CTC-based Non-autoregressive Textless Speech-to-Speech Translation
Qingkai Fang, Zhengrui Ma, Yan Zhou, Min Zhang, Yang Feng
TL;DR
Addresses the slow decoding of direct speech-to-speech translation by adopting a CTC-based non-autoregressive textless S2ST model. The approach extends S2UT with a CTC-based non-autoregressive unit decoder and integrates encoder pretraining, knowledge distillation, glancing training, and non-monotonic latent alignments. The method achieves translation quality comparable to autoregressive S2UT while delivering up to $26.81\times$ decoding speedup, validating the effectiveness of a more powerful NAR formulation. This work enables fast, textless S2ST suitable for unwritten languages and demonstrates advantages over prior NAR S2ST methods.
Abstract
Direct speech-to-speech translation (S2ST) has achieved impressive translation quality, but it often faces the challenge of slow decoding due to the considerable length of speech sequences.

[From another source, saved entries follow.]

Relaxed structures from a DFT study of O on Si's site at the stacking fault (4,1) on (0001) in SiC (P63mc); 4H polytype

They can include metastable forms, forms that only their symmetry keeps from distorting, and reference structures, such as a clean host or a free molecule. Many lattices were held, and may come from another functional. Learned potentials proposed many of the starting structures, and made any amorphous part.

A periodic cell with the fault and a point defect at one site (108 C, 1 O and 107 Si atoms), relaxed in r2SCAN:
216
Lattice="9.2277 -5.3276 0 0 10.6552 0 0 0 22.6585" pbc="T T T"
Si 7.69 -2.663 0.007
Si 0 0 0.007
Si 3.076 0.001 0.005
Si 6.152 0 0.007
Si 1.54 2.664 0.005
Si 4.613 2.664 0.005
Si 7.691 2.665 0.007
Si 0 5.328 0.006
Si 3.076 5.327 0.006
Si 6.153 5.328 0.006
Si 1.538 7.99 0.008
Si 4.614 7.99 0.008
C 4.614 -2.664 1.9
C 7.69 -2.663 1.9
C 0 0.001 1.9
C 3.076 0.001 1.899
C 6.152 0.001 1.899
C 1.538 2.665 1.899
C 4.614 2.665 1.899
C 7.691 2.665 1.9
C 0 5.328 1.899
C 3.076 5.328 1.899
C 6.153 5.328 1.899
C 1.538 7.991 1.9
Si 6.152 -3.551 2.523
Si 1.538 -0.887 2.522
Si 4.614 -0.887 2.522
Si 7.69 -0.887 2.523
Si 0 1.777 2.522
Si 3.076 1.777 2.522
Si 6.152 1.777 2.522
Si 1.538 4.44 2.522
Si 4.614 4.44 2.522
Si 7.69 4.441 2.523
Si 0 7.104 2.523
Si 3.076 7.103 2.523
C 6.153 -3.551 4.409
C 1.538 -0.887 4.409
C 4.615 -0.887 4.409
C 7.69 -0.887 4.409
C 0 1.777 4.409
C 3.076 1.777 4.409
C 6.153 1.777 4.409
C 1.538 4.441 4.409
C 4.614 4.441 4.409
C 7.69 4.441 4.409
C 0 7.104 4.409
C 3.076 7.104 4.409
Si 7.69 -4.439 5.04
Si 3.076 -1.775 5.037
Si 6.153 -1.775 5.039
Si 1.538 0.889 5.038
Si 4.615 0.889 5.038
Si 7.69 0.889 5.04
Si 0 3.553 5.04
Si 3.076 3.553 5.039
Si 6.152 3.553 5.04
Si 1.538 6.217 5.04
Si 4.615 6.217 5.04
Si 0 8.88 5.039
C 7.691 -4.439 6.933
C 3.076 -1.774 6.929
C 6.154 -1.776 6.931
C 1.538 0.889 6.931
C 4.615 0.889 6.931
C 7.69 0.889 6.933
C 0 3.553 6.933
C 3.076 3.554 6.933
C 6.152 3.553 6.933
C 9.227 3.552 6.931
C 1.538 6.217 6.933
C 4.615 6.217 6.933
Si 6.153 -3.551 7.557
Si 1.537 -0.888 7.551
Si 4.616 -0.888 7.551
Si 7.69 -0.887 7.557
Si 0.001 1.777 7.556
Si 3.076 1.778 7.553
Si 6.152 1.777 7.556
Si 1.538 4.442 7.557
Si 4.615 4.442 7.557
Si 7.69 4.441 7.557
Si 0 7.104 7.557
Si 3.076 7.106 7.553
C 6.154 -3.551 9.445
C 4.617 -0.889 9.436
C 7.689 -0.887 9.446
C 0.001 1.778 9.444
C 3.077 1.777 9.439
C 6.152 1.778 9.445
C 9.227 1.776 9.445
C 1.538 4.443 9.445
C 4.615 4.443 9.445
C 7.691 4.441 9.446
C 3.077 7.109 9.439
C 1.536 9.766 9.436
Si 3.077 -0.005 10.049
Si 4.616 -2.663 10.067
Si 7.691 -2.663 10.073
Si 0.003 0.001 10.067
Si 6.15 0.002 10.067
Si 9.227 0.001 10.074
Si 1.54 2.666 10.068
Si 4.613 2.666 10.068
Si 7.69 2.665 10.073
Si 3.077 5.334 10.066
Si 6.154 5.329 10.074
Si 1.537 7.992 10.067
C 3.077 -0.015 11.926
C 3.077 5.341 11.948
C 4.618 -2.664 11.956
C 7.692 -2.662 11.962
C 0.008 0.002 11.96
C 6.145 0.002 11.96
C 9.223 0.001 11.965
C 1.543 2.664 11.956
C 4.611 2.664 11.957
C 7.689 2.666 11.962
C 6.158 5.329 11.965
C 1.536 7.991 11.956
Si 7.702 -4.437 12.588
Si 6.151 -1.775 12.585
Si 1.563 0.883 12.552
Si 4.591 0.883 12.552
Si 7.679 0.89 12.589
Si 0.004 3.551 12.588
Si 3.077 3.557 12.581
Si 6.149 3.552 12.588
Si 1.535 6.216 12.587
Si 4.618 6.216 12.587
Si 0.002 8.88 12.585
Si 3.077 8.87 12.578
C 1.662 0.841 14.439
C 4.491 0.841 14.439
C 3.077 3.747 14.413
C 7.746 -4.437 14.476
C 6.152 -1.769 14.473
C 7.636 0.891 14.477
C 0.008 3.554 14.476
C 6.146 3.554 14.476
C 1.517 6.227 14.476
C 4.637 6.226 14.476
C 3.077 8.846 14.469
C 0.002 8.886 14.473
O 3.077 1.472 14.873
Si 6.181 -3.546 15.108
Si 4.591 -0.921 15.114
Si 7.685 -0.888 15.109
Si 0.085 1.788 15.117
Si 6.069 1.788 15.117
Si 9.201 1.782 15.108
Si 1.532 4.444 15.117
Si 4.622 4.444 15.117
Si 7.696 4.439 15.109
Si 3.077 7.086 15.107
Si 1.563 9.734 15.114
C 6.16 -3.55 16.998
C 4.613 -0.895 17
C 7.691 -0.89 17
C 0.014 1.775 17
C 6.139 1.775 17
C 9.221 1.777 16.998
C 1.534 4.449 17.002
C 4.619 4.449 17.002
C 7.69 4.438 17
C 3.077 7.101 17
C 1.541 9.76 17
C 3.077 1.778 17.208
Si 7.696 -4.44 17.625
Si 6.155 -1.778 17.63
Si 1.538 0.88 17.639
Si 4.616 0.88 17.639
Si 7.685 0.888 17.626
Si 0.006 3.553 17.633
Si 3.077 3.562 17.614
Si 6.148 3.553 17.633
Si 9.226 3.55 17.63
Si 1.535 6.219 17.63
Si 4.618 6.219 17.63
Si 3.077 8.876 17.636
C 7.691 -4.44 19.52
C 3.077 -1.777 19.527
C 6.154 -1.777 19.523
C 1.529 0.879 19.54
C 4.624 0.879 19.54
C 7.69 0.888 19.52
C 0.001 3.551 19.524
C 3.077 3.564 19.529
C 6.152 3.551 19.524
C 1.537 6.219 19.522
C 4.616 6.219 19.522
C 0 8.878 19.522
Si 6.154 -3.552 20.146
Si 7.691 -0.888 20.146
Si 3.077 1.777 20.136
Si 1.539 4.443 20.148
Si 4.614 4.443 20.148
Si 7.69 4.44 20.146
Si -0.001 7.103 20.146
Si 3.077 7.103 20.148
Si 9.226 -3.553 20.151
Si 4.617 -0.892 20.154
Si 6.155 1.775 20.151
Si 1.536 9.763 20.154
C 6.153 -3.552 22.034
C 4.615 -0.89 22.038
C 7.69 -0.887 22.033
C -0.001 1.777 22.037
C 3.076 1.777 22.031
C 6.154 1.777 22.037
C 1.537 4.441 22.035
C 4.615 4.441 22.035
C 7.691 4.44 22.033
C 0 7.104 22.034
C 3.076 7.102 22.035
C 1.538 9.765 22.038

A periodic cell with the fault and a point defect at one site (108 C, 1 O and 107 Si atoms), relaxed in r2SCAN:
216
Lattice="9.2277 -5.3276 0 0 10.6552 0 0 0 22.6585" pbc="T T T"
Si 7.687 -2.666 0.002
Si 3.073 -0.001 0.001
Si 6.149 -0.002 0.003
Si 9.224 -0.002 0.003
Si 1.536 2.66 0.001
Si 4.61 2.661 0.001
Si 7.689 2.662 0.003
Si 3.073 5.325 0.003
Si 6.151 5.326 0.004
Si 9.226 5.326 0.002
Si 1.536 7.988 0.002
Si 4.611 7.988 0.003
C 7.687 -2.666 1.895
C 3.073 -0.003 1.894
C 6.149 -0.003 1.895
C 9.224 -0.002 1.896
C 1.535 2.661 1.894
C 4.611 2.661 1.895
C 7.688 2.662 1.896
C 3.073 5.325 1.895
C 6.15 5.326 1.896
C 9.226 5.325 1.895
C 1.536 7.989 1.895
C 4.611 7.988 1.896
Si 9.225 -3.554 2.518
Si 4.611 -0.891 2.518
Si 7.687 -0.89 2.518
Si 3.073 1.773 2.518
Si 6.149 1.773 2.517
Si 9.226 1.773 2.518
Si 1.535 4.437 2.518
Si 4.611 4.437 2.517
Si 7.688 4.438 2.519
Si 3.073 7.101 2.518
Si 6.15 7.101 2.518
Si 1.536 9.765 2.518
C 9.225 -3.554 4.405
C 4.611 -0.891 4.405
C 7.687 -0.891 4.405
C 3.073 1.773 4.405
C 6.149 1.773 4.404
C 9.226 1.773 4.405
C 1.535 4.437 4.405
C 4.611 4.437 4.404
C 7.687 4.437 4.405
C 3.073 7.101 4.405
C 6.149 7.101 4.405
C 1.536 9.764 4.405
Si 6.149 -1.778 5.036
Si 9.225 -1.779 5.036
Si 1.535 0.885 5.035
Si 4.611 0.885 5.034
Si 7.688 0.885 5.034
Si 3.073 3.549 5.034
Si 6.149 3.549 5.033
Si 9.225 3.549 5.035
Si 1.536 6.213 5.036
Si 4.611 6.214 5.034
Si 7.687 6.213 5.035
Si 3.073 8.876 5.036
C 6.149 -1.778 6.929
C 9.224 -1.779 6.929
C 1.534 0.884 6.928
C 4.611 0.884 6.927
C 7.688 0.884 6.927
C 3.072 3.549 6.927
C 6.148 3.548 6.925
C 9.225 3.548 6.928
C 1.536 6.212 6.929
C 4.611 6.214 6.927
C 7.686 6.213 6.929
C 3.073 8.876 6.929
Si 3.072 1.772 7.548
Si 6.151 1.772 7.546
Si 4.611 4.439 7.546
Si 7.685 4.436 7.549
Si 9.224 -3.555 7.553
Si 4.611 -0.891 7.552
Si 7.687 -0.891 7.553
Si 9.226 1.772 7.552
Si 1.535 4.436 7.552
Si 3.073 7.1 7.553
Si 6.149 7.101 7.553
Si 1.534 9.763 7.553
C 9.222 -3.555 9.441
C 4.609 -0.891 9.44
C 7.686 -0.89 9.442
C 3.073 1.773 9.435
C 6.152 1.772 9.431
C 9.226 1.772 9.441
C 1.534 4.435 9.441
C 4.611 4.44 9.431
C 7.683 4.435 9.435
C 3.073 7.1 9.442
C 6.148 7.102 9.441
C 1.533 9.763 9.441
Si 4.616 2.664 10.045
Si 7.685 -2.665 10.07
Si 3.07 -0.002 10.064
Si 6.147 -0.001 10.063
Si 9.224 -0.003 10.068
Si 1.534 2.659 10.064
Si 7.687 2.66 10.063
Si 3.073 5.323 10.063
Si 6.148 5.326 10.063
Si 9.219 5.322 10.062
Si 1.535 7.987 10.07
Si 4.61 7.989 10.069
C 4.624 2.668 11.922
C 9.213 5.318 11.944
C 7.683 -2.662 11.961
C 3.071 0.001 11.953
C 6.144 0.003 11.956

Recently, some research has turned to non-autoregressive (NAR) models to expedite decoding, yet the translation quality typically lags behind autoregressive (AR) models significantly. In this paper, we investigate the performance of CTC-based NAR models in S2ST, as these models have shown impressive results in machine translation. Experimental results demonstrate that by combining pretraining, knowledge distillation, and advanced NAR training techniques such as glancing training and non-monotonic latent alignments, CTC-based NAR models achieve translation quality comparable to the AR model, while preserving up to 26.81$\times$ decoding speedup.